I was hoping to do something like this:
from hypothesis import given
import hypothesis.strategies as hs
import hypothesis.extra.numpy as hs_np
import hypothesis.extra.pandas as hs_pd
import numpy as np
import pandas as pd
import pandera as pda
import pytest
data_schema = pda.DataFrameSchema(...)
def dtype_not_float64() -> hs.SearchStrategy[np.dtype]:
return hs.one_of(
hs_np.integer_dtypes(),
hs_np.complex_number_dtypes(),
hs_np.datetime64_dtypes(),
hs_np.timedelta64_dtypes(),
)
@given(
hs_pandas.data_frames([
hs_pd.column("x", dtype=dtype_not_float64()),
hs_pd.column("y", dtype=dtype_not_float64()),
hs_pd.column("z", dtype=dtype_not_float64()),
])
)
def test_invalid(df: pd.DataFrame) -> None:
r"""Test that the schema does not pass invalid data."""

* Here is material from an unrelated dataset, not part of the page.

"PBE0-D3(BJ)": 0.0, "r²SCAN-D4": 5.5, "LC-ωPBE-D3(BJ)": -5.5, "CCSD(T)": -2.3, "ωB97M-V in C-PCM": -2.3}}], "net_reaction": {"about": "That bond's reaction with the neutral reagent, between separate molecules in the continuum with no explicit water, each at 1 mol/L but for water, which is pure. The path's own products may differ from these, as by taking up water. Against eight measured equilibria, ωB97M-V's net reactions are 28 kJ/mol (109%) too favourable for the four in which HF replaces a borate's OH, and 6 (47%) off on average for the rest.", "smiles": "OO + O[Si](F)([SiH3])[SiH3] >> O + O[Si](F)([SiH3])O[SiH3]", "free_energy_at_25_C_kJ_per_mol": {"ωB97M-V": -547.4, "PBE0-D3(BJ)": -520.7, "r²SCAN-D4": -536.7, "LC-ωPBE-D3(BJ)": -535.6, "CCSD(T)": -557.9, "ωB97M-V in C-PCM": -549.8}, "energy_without_thermal_terms_by_ωB97M-V_kJ_per_mol": -563.2}, "other_saddles_or_held_points": {"about": "These are the structures' own B3LYP-D4 energies, with no thermal terms, above the reactants' complex. None is on the paths above.", "list": [{"between": ["intermediate 1", "an adduct"], "is_a_saddle": true, "energy_kJ_per_mol": 37.6, "changing_bonds_ang": ["O–H 1.26", "O–H 1.16"]}, {"between": ["the products' complex", "an adduct"], "is_a_saddle": true, "energy_kJ_per_mol": 60.3, "changing_bonds_ang": ["O–H 1.04", "Si–Si 2.46", "Si–O 2.36", "O–O 1.69", "O–H 1.68", "O–H 1.49"]}]}, "starts_in_the_search": 8467, "series": ["Si(SiH₃)–SiH₃, with OH or F on the centre, in which what changes is the number of F groups on the centre", "Si(SiH₃)(OH)F–SiH₃ with each etchant"], "structures_ang": {"the separate cluster": ["O -1.925 -0.718 -0.104", "Si -0.412 -0.318 0.420", "F -0.240 -0.912 1.942", "Si 1.274 -1.347 -0.865", "Si -0.377 2.029 0.583", "H -2.116 -1.623 -0.398", "H 1.054 -2.817 -0.905", "H 1.236 -0.808 -2.249", "H 2.605 -1.066 -0.268", "H -0.542 2.619 -0.770", "H -1.482 2.493 1.462", "H 0.923 2.468 1.152"], "the reactants' complex": ["O 0.444 -0.647 0.635", "Si 1.327 0.202 -0.460", "F 0.262 0.894 -1.521", "Si 2.344 1.988 0.684", "Si 2.678 -1.221 -1.766", "O -1.363 0.582 2.254", "O -2.503 0.700 1.383", "O -1.732 2.614 -0.324", "O -3.146 -1.669 0.109", "O -0.731 -2.873 -0.020", "H 0.039 -1.538 0.370", "H 1.302 2.795 1.372", "H 3.076 2.850 -0.279", "H 3.301 1.457 1.688", "H 1.836 -2.283 -2.378", "H 3.347 -0.443 -2.840", "H 3.709 -1.850 -0.902", "H -0.701 0.097 1.694", "H -2.246 1.445 0.765", "H -1.078 2.160 -0.884", "H -1.228 3.311 0.125", "H -3.801 -2.107 0.674", "H -2.926 -0.827 0.576", "H -0.548 -3.115 -0.941", "H -1.661 -2.522 -0.016"], "saddle 1": ["O 1.697 0.621 0.020", "Si 0.524 1.236 -1.046", "F 1.696 1.818 -2.165", "Si -0.338 3.378 -0.583", "Si -0.437 -0.206 -2.650", "O -0.766 0.464 0.262", "O -0.527 0.953 1.601", "O -0.834 -1.929 0.595", "O -1.739 -2.363 3.072", "O 1.808 -2.113 0.436", "H 2.596 0.942 -0.156", "H -1.712 3.365 -0.015", "H -0.376 4.187 -1.833", "H 0.546 4.103 0.374", "H -0.712 0.569 -3.890", "H 0.539 -1.278 -2.996", "H -1.704 -0.860 -2.230", "H 0.139 -2.165 0.561", "H 0.439 0.814 1.693", "H -1.149 -2.117 1.524", "H -0.830 -0.715 0.417", "H -1.563 -3.255 3.411", "H -1.307 -1.769 3.706", "H 1.870 -1.143 0.262", "H 2.139 -2.538 -0.370"], "intermediate 1": ["O 1.530 -0.392 0.259", "Si 0.865 0.710 -0.880", "F 2.460 0.898 -1.606", "Si 0.836 2.986 -0.258", "Si 0.085 -0.102 -2.962", "O -0.812 0.382 -0.242", "O -0.991 0.866 1.128", "O -0.800 -1.019 3.157", "O -1.689 -2.178 -0.273", "O 0.327 -2.378 1.292", "H 2.491 -0.494 0.180", "H 1.543 3.216 1.036", "H -0.533 3.558 -0.115", "H 1.542 3.825 -1.269", "H 0.297 0.946 -4.003", "H 0.891 -1.286 -3.380", "H -1.348 -0.499 -3.036", "H -0.931 -0.270 2.528", "H -1.793 1.411 1.044", "H -0.223 -0.673 3.856", "H -2.546 -2.289 0.167", "H -1.523 -1.199 -0.304", "H -0.492 -2.462 0.678", "H 0.871 -1.610 0.862", "H -0.055 -1.949 2.139"], "saddle 2": ["O 1.562 -0.580 -0.505", "Si 0.909 0.967 -0.788", "F 1.837 1.180 -2.217", "Si 1.910 2.684 0.473", "Si -1.051 1.401 -2.188", "O -0.512 0.728 0.190", "O -0.282 0.465 1.834", "O -1.013 -3.438 1.089", "O -2.213 -1.458 -0.270", "O 0.843 -1.775 1.644", "H 2.369 -0.790 -1.000", "H 2.570 2.152 1.698", "H 0.892 3.677 0.916", "H 2.949 3.425 -0.295", "H -0.797 2.766 -2.732", "H -0.992 0.435 -3.322", "H -2.432 1.390 -1.651", "H -0.750 -4.140 0.473", "H -1.218 0.475 2.098", "H -1.553 -2.795 0.552", "H -1.628 -0.689 -0.080", "H -3.096 -1.181 0.017", "H 0.147 -2.507 1.433", "H 1.243 -1.479 0.757", "H 0.305 -0.913 1.873"], "the products' complex": ["O 1.420 -0.715 -0.677", "Si 0.504 0.052 -1.784", "F 1.383 0.173 -3.148", "Si -0.180 2.204 -1.169", "Si -2.164 -1.693 -1.900", "O -0.738 -0.911 -2.178", "O 0.677 1.560 2.518", "O -1.321 -0.212 1.959", "O 2.769 0.677 1.061", "O -0.007 -2.421 0.980", "H 1.988 -0.173 -0.037", "H -1.222 2.101 -0.117", "H -0.752 2.893 -2.354", "H 0.972 2.985 -0.654", "H -2.809 -1.134 -0.688", "H -3.038 -1.489 -3.077", "H -1.898 -3.137 -1.714", "H -0.063 0.925 2.334", "H 0.814 1.519 3.477", "H -0.889 -1.037 1.625", "H -1.854 0.109 1.215", "H 2.041 1.046 1.631", "H 3.201 1.448 0.663", "H 0.606 -1.924 0.392", "H 0.561 -2.843 1.642"]}, "run_times": ["search by a learned potential (OrbMol-v2) plus a model of solvation (25 atoms): 788 s on 32 vCPUs (AMD EPYC).", "convergence of saddles, with the descents to their ends, by B3LYP-D4 in C-PCM water, in PySCF, 5 runs (25 atoms): 383 to 1,220 s each on 8 vCPUs (AMD EPYC, Intel Xeon).", "relaxation of the lowest candidates by B3LYP-D4 in C-PCM water, in PySCF, 3 runs (25 atoms): 362 to 617 s each on 8 vCPUs (AMD EPYC, Intel Xeon).", "vibrations by B3LYP-D4 in C-PCM water, in PySCF, 6 runs (13 to 25 atoms): 105 to 1,033 s each on 16 vCPUs (AMD EPYC, Intel Xeon).", "def2-TZVPD single points in PySCF, in four functionals in SMD water, and in ωB97M-V also in C-PCM and a vacuum, 13 runs (3 to 25 atoms): 18 to 1,004 s each on 4 vCPUs (AMD EPYC, Intel Xeon).", "search by a learned potential (OrbMol-v2) plus a model of solvation, 3 runs (12 to 13 atoms): 73 to 121 s each on 16 vCPUs (AMD EPYC, Intel Xeon).", "relaxation of the lowest candidates by B3LYP-D4 in C-PCM water, in PySCF, 5 runs (3 to 13 atoms): 17 to 179 s each on 4 vCPUs (AMD EPYC).", "vibrations by B3LYP-D4 in C-PCM water, in PySCF, 4 runs (3 to 13 atoms): 7 to 212 s each on 4 vCPUs (AMD EPYC, Intel Xeon).", "search by a learned potential (OrbMol-v2) plus a model of solvation, 2 runs (3 to 4 atoms): 10 to 60 s each on 4 vCPUs (AMD EPYC)."]}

with pytest.raises(SchemaError):
_ = data_schema(df)
Arguably this is a silly test, but I hope it serves to illustrate what I am trying to achieve.
However, I got this error:
E hypothesis.errors.InvalidArgument: Cannot convert dtype=one_of(integer_dtypes(), complex_number_dtypes(), datetime64_dtypes(), timedelta64_dtypes()) of type OneOfStrategy to type dtype
Apparently one_of()
won't work with the dtypes=
parameter here.
Is there a straightforward way to generate a column with multiple possible dtypes?
This code is failing because the dtype=
argument to columns
must actually be a dtype, not a strategy to generate dtypes (docs). And unfortunately column
objects are a special placeholder object, so you can't st.one_of()
those either...
Solution: build up strategies for each series, put those in a list, and pd.concat()
them into a dataframe:
df = st.tuples(*[
dtype_not_float64().flatmap(lambda dt: hs_pd.column(name, dtype=dt))
for name in ["x", "y", "z"]
]).map(lambda ss: pd.concat(ss, axis=1))
...although this is fiddly enough that I'd suggest using an explicit @st.composite
function to make the logic more obvious:
@st.composite
def dataframes_with_names_and_dtypes(draw, names, dtype_strategy):
cols = [hs_pd.column(name, dtype=draw(dtype_strategy)) for name in names]
return draw(hs_pandas.data_frames(cols))
df = dataframes_with_names_and_dtypes(["x", "y", "z"], dtype_not_float64())